According to the Wimbledon text below, which coach did Jennifer Capriati work with after she decided to "start over"?

(Document section begins)

But there is a distinct impression that Hungis's mind is in disarray. In women's tennis often a parent (in Hingis's case her mother) is also her coach, and that Hingis both depends on her mother and resists her strictures. When her mother isn't in the stands, she can't play, and Mrs. Molitor was absent at Wimbledon. And there has always been something creepy about Hingis being named Martina at birth, after then champion Martina Navratilova. In addition, Hingis's emotional life is otherwise complicated. Last year she was said to be the "girlfriend" of Lleyton Hewitt, who has now switched over to rising young Kim Klijsters of Belgium. Hingis meanwhile is dating the young Florida prosecutor who convicted the lout who had been stalking her.

If the men's and women's number one players enacted a kind of death this year, there were resurrection stories being enacted by Goran Ivanisevich and Jennifer Capriati.

The last time I saw Ivanisevich play, in the U.S. Open, he could hardly be said to play at all. His control of the ball was nil. His huge serve was gone. At about 6'4" and gangly-awkward, his movements about the court were grotesque and to little avail. He could not have beaten Snow White. Not unexpectedly, he plummeted almost out of the rankings altogether, and this year had to be admitted to Wimbledon on a "wild card" basis. After all, he had once been ranked number two in the world. But, as I write, he is about to play England's Tim Henman in the semi-finals, his serve, at 140 mph, having carried him through a string of one-sided victories, including a four-set win over the powerful but ineffable Marat Safin.

Ivaniesevich is a crowd-pleasing clown. He may be a little nuts, but since he comes from Croatia that may be a redundancy. He claims to have multiple personalities inside him, Good Goran, Bad Goran, and, as I understand it, his Guardian Angel. Oh well.

Jennifer Capriati came to Wimbledon this year as another and more sympathetic resurrection story. At fourteen she had been a child prodigy here, and at fifteen she had eliminated Martina Navratilova in the quarterfinals. Then she unraveled, the strains of big-time tennis evidently too much and her father-coach Stephano probably not an asset. But after a couple of years she decided to "start over," worked with Harold Solomon as her coach, trained herself into adult physical fitness and, shazzam, after six years arrived at Wimbledon with the Australian and French titles in her pocket. She had a shot at four Grand Slam victories this year.

But there were ominous signs in her quarterfinal victory over Serena Williams. Capriati led Williams 5-4 in the first set, and was serving for the match. Then she hit three double faults and continued to lose the set. For one stretch she had completely lost confidence in her serve and was tossing it low and pushing it in at about 50 miles per hour. Then, Williams playing raggedly, she won the second set, while Williams complained to a trainer that she had an upset stomach. Soon, Capriati was complaining of a strained buttock, no kidding. Capriati, playing sloppy tennis, was able to pull out the match. John McEnroe, commenting for NBC-TV said that this was the latest NBC soap opera.

(Document section ends)
(Recorded information begins)

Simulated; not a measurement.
{"formula": "LaCuAgSn2", "space_group": "I-4m2", "property": "Mössbauer parameters", "of": {"nucleus": "119Sn"}, "method": {"name": "r²SCAN", "program": "dft", "known_error": "In our tests its isomer shifts missed 27 measured ones by 0.12 mm/s on average, and its splittings were typically a quarter off, and too large for tin(II)."}, "notes": ["The parameters are for atoms at rest. Velocities are for the γ ray of 23.87 keV. The splitting has the sign of eQVzz, for the excited level's tabulated quadrupole moment Q of −132 mb (Stone, IAEA, INDC(NDS)-0833, 2021).", "The isomer shift is against CaSnO₃ or SnO₂, from the density at the nucleus by a straight line that is fitted to the measured shifts of 27 sites. How well it ranks similar crystals hasn't been tested.", "Spin–orbit coupling is left out, which can move the gradients at and beside Sn. In our tests it moved some heavy elements' by next to nothing, and Bi's in Bi₂Se₃ by over half."], "structure": {"cell": {"a": 4.523, "c": 11.385}, "sites": [["La", "2a", 0, 0, 0], ["Cu", "2c", 0, 0.5, 0.25], ["Ag", "2d", 0, 0.5, 0.75], ["Sn", "4e", 0, 0, 0.377]], "relaxed_in": "r²SCAN", "starting_structure": "a calculated one from the Alexandria database"}, "values": {"sites": {"Sn": {"isomer_shift_mm_per_s": 1.77, "quadrupole_splitting_mm_per_s": -0.82, "Vzz_1e21_V_per_m2": 9.86, "asymmetry": 0.0, "Vzz_axis": "along c (towards a neighbouring Sn)"}}}, "ground_state": {"method": "r²SCAN", "program": "dft", "energy_above_hull_meV_per_atom": 39, "magnetic_order": "none"}, "notes_on_the_results": {"notes": ["By Löwdin's projections, Sn's valence shell holds 1.43 s and 3.20 p electrons, of which the p orbital along the axis of Vzz holds 0.93 electrons, and the two across it 1.13 each on average. These counts move charge from anions to cations, so they compare only between sites with like neighbours, and to about 0.03 electron. In our tests an imbalance of under 0.2 electron followed the gradient poorly. In a few test crystals an s electron was worth about +3.6 mm/s of shift, and a p electron −0.4."]}, "run_times": {"this_property": ["r²SCAN single point with electric field gradients (5 atoms, 3,888 k-points): 25 s on 16 vCPUs (AMD EPYC).", "r²SCAN single point with electric field gradients (5 atoms, 1,600 k-points): 27 s on 4 vCPUs (AMD EPYC).", "r²SCAN single point (5 atoms, 864 k-points): 22 s on 4 vCPUs (AMD EPYC).", "Together these used 9.9 vCPU-minutes."]}}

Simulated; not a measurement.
{"material": "amorphous Hf₇₁Ta₁₂Al₁₀Zr₇ oxide", "family": "amorphous high-κ oxides", "design": {"base": "Hf", "second": "Al", "second_percent": 10, "third": "Ta", "third_percent": 12, "fourth": "Zr", "fourth_percent": 7, "nitrogen": 0}, "nominal_atomic_percent": {"Al": 3.32, "Hf": 23.59, "O": 66.78, "Ta": 3.99, "Zr": 2.33}, "method": "One cell of this glass, which learned potentials quenched from the melt and DFT then relaxed. One cell's values scatter about the glass's. Springs kept the hot anions from pairing. So fast a quench leaves more disorder than a real glass has, and the composition may really crystallise or unmix. VASP then calculated the cells in r²SCAN+rVV10 at one k-point, without spin. A cell counts as relaxed if no force is over 0.15 eV/Å. A learned potential proposes how the ions follow a strain or a field, and directions in which it slides are pinned. That can leave one cell's modulus a fifth too high. The moduli are Voigt's averages, an upper bound. Neighbours are counted within 1.32 times the cation's usual distance to its three nearest anions, and their means are over the cations. The mean bond length averages each kind of bond's median. The formation energy is from the elements' crystals and molecules, whose runs had their own cutoff and k-meshes, with no correction. The electrons' responses are plain r²SCAN's. The spectrum is of independent electrons on a finer mesh, with the empty bands raised by HSE06's shift. Tauc's line is fitted where α is 30,000 to 200,000 per cm, and no gap is given where it ends well below the cells' lowest transitions. The index is at 633 nm, from ε∞ in a finite field, with that spectrum's dispersion.", "check_against_measurements": {"summary": "Against measurements on dense films and bulk glasses of oxides and oxynitrides, this method's mean error, and its root-mean-square error in a change, were: density 1% low and 5% (45 cases); Young's modulus 18% low and 21% (29 cases); index 1% high and 3% (34 cases); dielectric constant κ 3% low and 37% (76 cases); Tauc gap 13% low and 23% (31 cases, and 1 with no value). Over amorphous materials of all sorts, they were 1% high and 2% for 50 bond lengths, and 1% high and 13% for 53 coordination numbers. No formation energy or thermal conductivity was compared.", "properties": {"density": {"bar": "met", "least_change_taken_as_resolved": "12%"}, "Young's modulus": {"bar": "missed, with an error in a change of 21% (23% among films), against a bar of 11% and 64% for predicting no change", "least_change_taken_as_resolved": "26%"}, "refractive index": {"bar": "missed, with an error in a change of 4.1% among films, against a bar of 3.5% and 19% for predicting no change", "least_change_taken_as_resolved": "7%"}, "dielectric constant κ": {"bar": "missed, with an error in a change of 37% (45% among films), against a bar of 15% and 90% for predicting no change", "least_change_taken_as_resolved": "57%"}, "Tauc gap": {"bar": "missed, with an error in a change of 23%, against a bar of 9% and 39% for predicting no change", "least_change_taken_as_resolved": "26%"}, "mean bond length": {"bar": "missed, with an error in a change of 2.7% among films, against a bar of 2% and 22% for predicting no change", "least_change_taken_as_resolved": "4%"}, "mean coordination number": {"bar": "missed, with an error in a change of 13% (15% among films), against a bar of 10% and 69% for predicting no change", "least_change_taken_as_resolved": "17%"}}}, "atoms_in_the_cell": {"Al": 4, "Hf": 24, "O": 68, "Ta": 4, "Zr": 2}, "density_g_per_cm3": 8.556, "youngs_modulus_gpa": 131.342, "mean_coordination": 6.118, "mean_bond_length_angstrom": 2.064, "formation_energy_ev_per_atom": -3.58, "static_dielectric_constant": 18.025, "refractive_index": 2.074, "tauc_gap_ev": 5.18, "bulk_modulus_gpa": 127.395, "shear_modulus_gpa": 49.445, "electronic_dielectric_constant": 4.173, "hse06_gap_between_levels_at_gamma_ev": 5.108, "failures": [], "structure_from_the_learned_potential": {"cubic_cell_side_angstrom": 10.76, "positions_angstrom": {"Al": [[6.226, 5.568, 10.172], [4.666, 3.512, 10.391], [4.92, 9.769, 7.155], [1.864, 2.783, 7.21]], "Hf": [[8.851, 7.141, 9.703], [2.227, 7.374, 6.196], [10.271, 4.905, 7.625], [3.342, 5.134, 8.222], [0.041, 5.374, 4.551], [7.71, 10.624, 3.206], [7.668, 1.0, 7.196], [9.544, 9.399, 0.798], [8.495, 3.395, 10.223], [4.317, 4.644, 5.094], [3.473, 5.383, 2.045], [1.645, 8.673, 9.171], [3.651, 0.408, 9.783], [0.533, 1.197, 9.755], [0.988, 4.458, 10.528], [2.619, 0.028, 5.042], [2.766, 2.225, 2.4], [5.205, 8.197, 4.137], [8.003, 6.845, 2.691], [10.522, 1.943, 4.954], [10.22, 2.349, 1.958], [0.154, 8.619, 3.75], [6.516, 3.325, 2.172], [6.987, 10.705, 10.071]], "O": [[9.086, 9.121, 2.901], [1.345, 2.54, 0.798], [8.341, 9.285, 9.832], [9.053, 5.298, 5.636], [5.849, 8.488, 6.345], [3.368, 3.645, 6.693], [3.749, 6.133, 6.395], [4.911, 1.859, 9.919], [4.391, 6.198, 3.716], [0.328, 3.5, 6.219], [10.474, 5.725, 9.461], [3.287, 0.482, 1.351], [3.445, 8.858, 5.415], [8.386, 3.83, 7.795], [6.323, 7.973, 2.206], [6.432, 1.446, 2.94], [6.195, 10.62, 8.119], [9.898, 6.696, 3.406], [4.347, 3.448, 1.552], [7.985, 5.324, 10.033], [5.192, 9.966, 10.619], [10.34, 2.902, 9.303], [7.906, 1.554, 9.244], [4.909, 5.966, 0.709], [1.179, 8.856, 7.11], [7.72, 10.476, 1.198], [3.861, 8.397, 2.334], [4.455, 0.381, 6.085], [3.563, 9.746, 8.333], [2.447, 6.955, 8.406], [3.753, 1.296, 3.932], [6.485, 7.329, 9.931], [10.228, 0.631, 0.642], [1.122, 1.618, 3.324], [9.722, 8.379, 5.555], [9.321, 1.083, 3.366], [5.176, 4.778, 8.976], [1.642, 1.401, 6.104], [6.382, 3.808, 0.164], [2.0, 9.745, 3.404], [3.01, 8.255, 0.045], [3.065, 4.278, 10.167], [8.526, 2.76, 5.102], [1.43, 7.082, 4.326], [2.879, 4.058, 3.567], [8.193, 2.507, 1.303], [1.448, 4.253, 8.323], [5.539, 3.253, 4.196], [0.069, 10.459, 8.55], [0.648, 6.059, 6.441], [1.688, 5.563, 1.308], [9.67, 1.019, 6.645], [8.699, 6.733, 7.727], [7.353, 5.005, 2.701], [8.414, 9.675, 7.194], [7.182, 7.494, 4.459], [2.253, 1.68, 8.751], [0.334, 10.365, 5.023], [8.797, 7.436, 0.952], [0.612, 8.833, 1.687], [10.646, 8.26, 9.985], [7.281, 0.371, 5.253], [10.486, 3.658, 3.568], [6.156, 5.177, 5.872], [5.683, 10.077, 3.837], [6.327, 2.355, 6.463], [9.997, 4.03, 0.778], [1.812, 10.357, 10.439]], "Ta": [[10.281, 9.92, 6.759], [5.611, 1.337, 4.78], [2.464, 9.478, 1.547], [7.628, 4.025, 6.082]], "Zr": [[7.831, 7.853, 6.331], [5.15, 8.035, 0.57]]}}, "structure_relaxed_by_dft": {"cubic_cell_side_angstrom": 10.742, "positions_angstrom": {"Al": [[6.233, 5.568, 10.152], [4.664, 3.527, 10.386], [4.904, 9.748, 7.148], [1.864, 2.776, 7.198]], "Hf": [[8.852, 7.133, 9.679], [2.218, 7.352, 6.199], [10.242, 4.872, 7.618], [3.341, 5.125, 8.204], [0.065, 5.35, 4.547], [7.669, 10.573, 3.206], [7.646, 1.001, 7.181], [9.53, 9.38, 0.794], [8.468, 3.381, 10.194], [4.312, 4.641, 5.087], [3.47, 5.404, 2.05], [1.65, 8.669, 9.15], [3.657, 0.417, 9.773], [0.532, 1.214, 9.743], [0.991, 4.467, 10.512], [2.612, 0.027, 5.035], [2.748, 2.236, 2.389], [5.182, 8.177, 4.144], [7.999, 6.852, 2.686], [10.495, 1.929, 4.939], [10.182, 2.324, 1.958], [0.157, 8.587, 3.742], [6.501, 3.321, 2.179], [6.986, 10.687, 10.062]], "O": [[9.074, 9.087, 2.891], [1.346, 2.533, 0.788], [8.334, 9.266, 9.806], [9.044, 5.274, 5.626], [5.828, 8.469, 6.336], [3.367, 3.637, 6.675], [3.749, 6.122, 6.388], [4.918, 1.867, 9.928], [4.408, 6.196, 3.719], [0.333, 3.495, 6.204], [10.47, 5.724, 9.445], [3.29, 0.493, 1.359], [3.434, 8.835, 5.405], [8.351, 3.798, 7.778], [6.321, 7.997, 2.205], [6.432, 1.44, 2.942], [6.174, 10.611, 8.106], [9.886, 6.675, 3.408], [4.338, 3.459, 1.565], [7.984, 5.313, 9.992], [5.186, 9.953, 10.594], [10.33, 2.917, 9.247], [7.917, 1.537, 9.222], [4.916, 5.954, 0.712], [1.161, 8.823, 7.105], [7.712, 10.457, 1.195], [3.843, 8.346, 2.325], [4.436, 0.374, 6.079], [3.545, 9.726, 8.321], [2.449, 6.946, 8.394], [3.732, 1.313, 3.93], [6.476, 7.326, 9.91], [10.211, 0.624, 0.636], [1.111, 1.613, 3.313], [9.708, 8.354, 5.544], [9.292, 1.051, 3.368], [5.169, 4.776, 8.967], [1.629, 1.396, 6.097], [6.38, 3.817, 0.171], [2.003, 9.732, 3.399], [3.01, 8.246, 0.036], [3.06, 4.275, 10.161], [8.494, 2.738, 5.085], [1.442, 7.06, 4.316], [2.858, 4.077, 3.568], [8.165, 2.494, 1.299], [1.457, 4.252, 8.31], [5.541, 3.265, 4.181], [0.079, 10.459, 8.531], [0.657, 6.03, 6.429], [1.676, 5.562, 1.319], [9.644, 1.014, 6.624], [8.698, 6.7, 7.707], [7.341, 5.008, 2.696], [8.39, 9.646, 7.189], [7.179, 7.524, 4.442], [2.255, 1.691, 8.735], [0.342, 10.335, 5.013], [8.784, 7.416, 0.942], [0.615, 8.814, 1.679], [10.632, 8.26, 9.969], [7.258, 0.352, 5.251], [10.444, 3.635, 3.563], [6.15, 5.203, 5.845], [5.635, 10.07, 3.834], [6.295, 2.35, 6.445], [9.979, 3.989, 0.753], [1.818, 10.356, 10.426]], "Ta": [[10.257, 9.901, 6.746], [5.589, 1.334, 4.77], [2.459, 9.467, 1.545], [7.603, 4.021, 6.059]], "Zr": [[7.813, 7.825, 6.321], [5.139, 8.027, 0.57]]}}, "run_times": ["melt and quench on the learned potential PET-MAD-S 1.6 (with VASP's single points, to correct its pressure), 6 runs (99 to 102 atoms): 4,943 to 7,853 s each on 4 vCPUs (AMD EPYC, Intel Xeon).", "r²SCAN+rVV10 relaxation in VASP, 6 runs (99 to 102 atoms): 320 to 945 s each on 16 vCPUs (AMD EPYC, Intel Xeon).", "r²SCAN response to a field in VASP, 4 runs (99 to 102 atoms): 1,282 to 1,890 s each on 16 vCPUs (AMD EPYC).", "r²SCAN+rVV10 force constants in VASP, 4 runs (99 to 102 atoms): 524 to 730 s each on 16 vCPUs (AMD EPYC, Intel Xeon).", "r²SCAN+rVV10 elastic constants in VASP, 6 runs (99 to 102 atoms): 783 to 1,271 s each on 16 vCPUs (AMD EPYC, Intel Xeon).", "HSE06 levels in VASP, 4 runs (99 to 102 atoms): 215 to 386 s each on 16 vCPUs (AMD EPYC).", "r²SCAN optical spectrum in VASP, 4 runs (99 to 102 atoms): 585 to 739 s each on 16 vCPUs (AMD EPYC, Intel Xeon)."]}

(Recorded information ends)

■ **Answer to the exercise**:
Harold Solomon.